Nice! Although I usually am not fast at adapting new technology, it's always good to know what's out there. I definately want to try the presented bookmark facilities. Anyways, thanks for the info :)

Regards,

Ro.
Shadar commented on Sat 14 May 2005, 11:46 GMT:
I think the idea of the divide is valid, but somewhat exaggerated.

Certainly there are extremes at both ends - people jumping on all the latest technologies and idea, and others remaining oblivious. But that's somewhat simplistic - there are plenty of people in the middle, not early adopters, but not the tail-end either. And people follow different things in different ways.

Looking on the first article you link to, I find myself a mixed case. I use Firefox (Mozilla, actually) and an RSS reader for getting news. I also use a Linux-based desktop running bleeding edge code, and follow a number of project weblogs and mailing lists to keep an eye on what new things are coming.

On the other hand, I don't have a weblog of my own, and have never heard of either Flickr or Doc Searls. I've never payed much attention to some of the fancy services Amazon and Google and others offer. And I'm sure there are lots of other up-and-coming ideas and tech that I've never heard and perhaps should have.

So where does that leave me in such a divide?
Sander commented on Thu 19 May 2005, 16:18 GMT:
Shadar: that digital divide article definitely painted things very black and white. I don't know if this was intentional or if Seth really sees that as the truth. Also, personally I'm of the opinion that the "blogosphere" is busy sealing itself into a cocoon and furiously building an ivory tower of new ideas on top of previous ideas - without grounding them properly.
Which I think is a damned shame, as the actual tools and technologies are really cool. Yet because they're placed in the context of purely the weblog world, there's an awful lot of geeks out there not learning about them.

Not being able - or even wanting to - stop the rapid development out there (I see them a bit like the Royal Society in its early days as depicted in the Baroque Cycle), this was my little attempt to at least reach out to the circle of geeks around me and hopefully get some interest or awareness going.

There's all these things happening on the web today - but they don't stand alone. They become far more than they are because of all the other people building on them. When you point someone in the blogosphere to populicio.us, they understand not only that it's a useful service, but also that it uses del.icio.us bookmarks, and integrates with the entire hierarchy of cool things you can do with feeds, and has the hierarchy of cool things you can do with tags underlying it (so someone could extend the idea to create a populicio.us of just "photography" links, provided bookmarks tagged as such were popular enough), and...
People outside the blogosphere see populicio.us only as a useful service. Which is cool, because it is, but when I link to such things from my "worth a look" box, I'd hope that more people here will now be aware of that it ties in with a lot more, even if they don't know exactly what all more.

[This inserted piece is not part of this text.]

optPBE-vdW gives hexagonal CdYZn$_{4}$ (P6/mmm, No. 191) a DOS near E$_{F}$ (about ±0.2 eV) of 0.421 states/eV per atom. MVS gives MgZnSn2As4 (I-4) (on the lattice of MgCdSn2As4) a calculated direct band gap of 1.259 eV.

As for your personal position in Seth's "new digital divide": I'd say using firefox, and perhaps also the feed reader (I don't know, how "mainstream" are those at the moment?) is 'merely' because you're a geek, and you're otherwise pretty far on the non-weblog side of the 'divide'.

Oh, and for the record: Doc Searls and Flickr. :)
Shadar commented on Mon 23 May 2005, 12:12 GMT:
Oh, no need to provide links to Doc Searls and Flickr - I may not have heard of them before, but I certainly know how to use Google... :)

As for being in the "blogosphere", what does it really mean? As I understand what you and Seth's blog describe, you're talking about a group that while large and constantly growing, is in some ways rather exclusive - a group in which there's a lot of technology progress that isn't really propagating outside that group. Is that a valid understanding?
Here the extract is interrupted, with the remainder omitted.